The reality is that by turning to her son, she would have been turning to someone to whom she had given life, and everything else. She was not independent by turning to the government: instead she was dependent on a lot of strangers.

I cannot do the latter activities because I am unable to empathize with many people (but I have that capacity to sympathize) – this further isolates me from the world. I also feel unfortunate that I will never acquire the type of wealth that George Soros has so I could help the poor.

Sounds more like Ayn Rand than Jesus to me.

The assumption that competition is the **only **reliable form of motivation is a sad, sad idea.

Competition both motivates us to do out best and sets a standard that is unlikely to sink into our comfort zone.
It does great good by encouraging people to invent, innovate and improve everything all the time.
Cooperation is good too. Cooperation teaches us to identify with one another. It allows us to use resources more efficiently by pooling them. It also allows room for relaxation, a basic need just as challenge is a basic need.
Cooperation ceases to be cooperation when it is forced.
Competition ceases to be competition when there is no goal.

You don’t have to be as rich as George Soros to help the poor. Skip dessert and donate the money to the Vincent de Paul Society (the poor box near the entrance of the church). Go to a park instead of a movie and donate the money to Food for the Poor. Say an extra Rosary for the Holy Souls in purgatory while you’re riding the bus.

You don’t have to empathize. If you see a woman trying open a heavy door when she has a stroller, wouldn’t you open the door for her? And if you saw that a housemate with a broken leg was having trouble keeping up with the housework, wouldn’t you pitch in and do a bit? And if you saw that a friend was very upset, you’d sit and listen, no? Maybe even a pat on the shoulder?

If you want to become more empathetic, go and find some volunteer work to do. If you have a car, drive for Meals on Wheels. If you are in college, ask to help some handicapped students. Ask at your church if someone needs a ride to Mass.

Most things that we are not is just a lack of practice.

And always pray for God’s help.

Competition necessitates a loser. So in order to be truly motivated, there has to be an undesirable outcome for another.
There are many people in this world that have been motivated to work hard, inspired to invent, for reasons other than that. The idea of contributing, being the best you can be, being motivated by your peers doing so, or simply having an INTEREST in what you’re doing.

I do not have a Church nor do I believe in a God.

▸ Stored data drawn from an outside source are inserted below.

Q: What does ML-r²SCAN+rVV10 give for C$_{16}$H$_{12}$N$_2$S$_3$ (P-1, no. 2)?
A: The average electron effective mass is 5 m_e.

Task: estimate the ML-DFT (r2SCAN) result for Rb2LiPO4 (Cmc21).
Answer: average electron effective mass 0.5 m_e

Q: What does ML-r²SCAN+rVV10 give for Sb2Pb3S6 (C2/m)?
A: The average electron effective mass is 0.26 m_e.

Q: What does ML-DFT (r2SCAN) give for CoTe7Se8O32 (P1)?
A: The average electron effective mass is 11 m_e.

Q: What does ML-DFT (r2SCAN) give for GaSrRbF$_6$ (P312, no. 149)?
A: The average electron effective mass is 0.6 m_e.

Task: estimate the ML-r²SCAN+rVV10 result for Ti$_2$CoBiSr$_2$O$_9$ (P3c1, no. 158).
Answer: average electron effective mass 2.4 m_e

Q: What does ML-r²SCAN+U give for Mg2MnTeO6 (R3)?
A: The average electron effective mass is 0.4 m_e.

Task: estimate the ML-DFT (r2SCAN) result for Ga$_3$Sr$_3$N$_5$ (C2/c, no. 15).
Answer: average electron effective mass 0.25 m_e

Q: What does ML-DFT (r2SCAN) give for AgAsWO$_6$ (P6$_3$, no. 173)?
A: The average electron effective mass is 1.0 m_e.

Q: What does ML-DFT (r2SCAN) give for GaY$_3$O$_6$ (Cmc2$_1$, no. 36)?
A: The average electron effective mass is 0.5 m_e.

Q: What does ML-r²SCAN+rVV10 give for N$_{15}$H$_{14}$FeO$_4$ (Cc, no. 9)?
A: The average electron effective mass is 31 m_e.

Q: What does ML-r²SCAN+U give for VHfSc$_2$O$_6$ (R3, no. 146)?
A: The average electron effective mass is 6 m_e.

Q: What does ML-r²SCAN+U give for W$_3$Mn$_2$O$_8$ (P6$_3$mc, no. 186)?
A: The average electron effective mass is 6 m_e.

Q: What does ML-DFT (r2SCAN) give for SrSn3O4 (P-62c)?
A: The average electron effective mass is 0.6 m_e.

Q: What does ML-DFT (r2SCAN) give for Mo$_2$CdCaF$_{12}$ (I4/m, no. 87)?
A: The average electron effective mass is 17 m_e.

Q: What does ML-r²SCAN+rVV10 give for C$_2$H$_5$N$_4$O$_3$PZn (C2/c, no. 15)?
A: The average electron effective mass is 6 m_e.

Task: estimate the ML-r²SCAN, without spin-orbit coupling, over all directions result for ZnMgSi2N4 (Pc).
Answer: average electron effective mass 0.3 m_e

Task: estimate the ML-DFT (r2SCAN) result for HfAg$_2$GeO$_5$ (Pna2$_1$, no. 33).
Answer: average electron effective mass 0.4 m_e

Q: What does ML-r²SCAN+rVV10 give for ZrHTeCl (R3m, no. 160)?
A: The average electron effective mass is 0.9 m_e.

Q: What does ML-DFT (r2SCAN) give for BaAs$_2$S$_4$ (Pnma, no. 62)?
A: The average electron effective mass is 0.6 m_e.

Task: estimate the ML-r²SCAN+rVV10 result for C$_{15}$H$_{18}$O$_3$Mo (P2$_1$, no. 4).
Answer: average electron effective mass 12 m_e

Task: estimate the ML-r²SCAN+U result for Rb$_2$Ni(H$_2$P$_2$O$_7$)$_2$·2H$_2$O (P-1, no. 2).
Answer: average electron effective mass 27 m_e

Task: estimate the ML-r²SCAN+rVV10 result for C$_8$H$_{14}$N$_4$O$_4$S$_2$Zn (C2/c, no. 15).
Answer: average electron effective mass 5 m_e

Q: What does ML-r²SCAN+U give for Mn$_2$GeO$_4$ (Fd-3m, no. 227)?
A: The average electron effective mass is 0.3 m_e.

That’s too bad. I used to be there myself, and I have to say that, because my expectations were so low, I thought I was happy but looking back realize I was not, really.

But you can still do the other things—you don’t need to believe or a church for that, and I will pray for you.

I don’t think that this is true. It would seem so in a game of chess or at school or similar, but in the real world, competition is often more like a puzzle, of finding your own way. You don’t have to have someone losing in order to win in the business world, or in family life, or in communities. Each person finds a way to benefit others, and people can use a wide variety of benefitting :slight_smile:

Let’s take a look:

Morality is absolute. It is not dependent on competition.

Worldly success is an indicator of sufficient moral strength; lack of success suggests lack of sufficient discipline.

Worldy success is a poor indicator of morality, since success can be obtained through either moral or immoral means.

Dependency is immoral.

Dependency is not immoral. Dependency can be a mark of the virtues of humbleness and humility.

The undisciplined will be weak and poor, and deservedly so.

For also, when we were with you, this we declared to you: that, if any man will not work, neither let him eat. 2 Thess 3:10

Strict Father Morality demonstrates a natural Moral Order: Those who are moral should be in power.

No, those who are in power should be moral. The situations of the remainder of the article are subject to the above standards.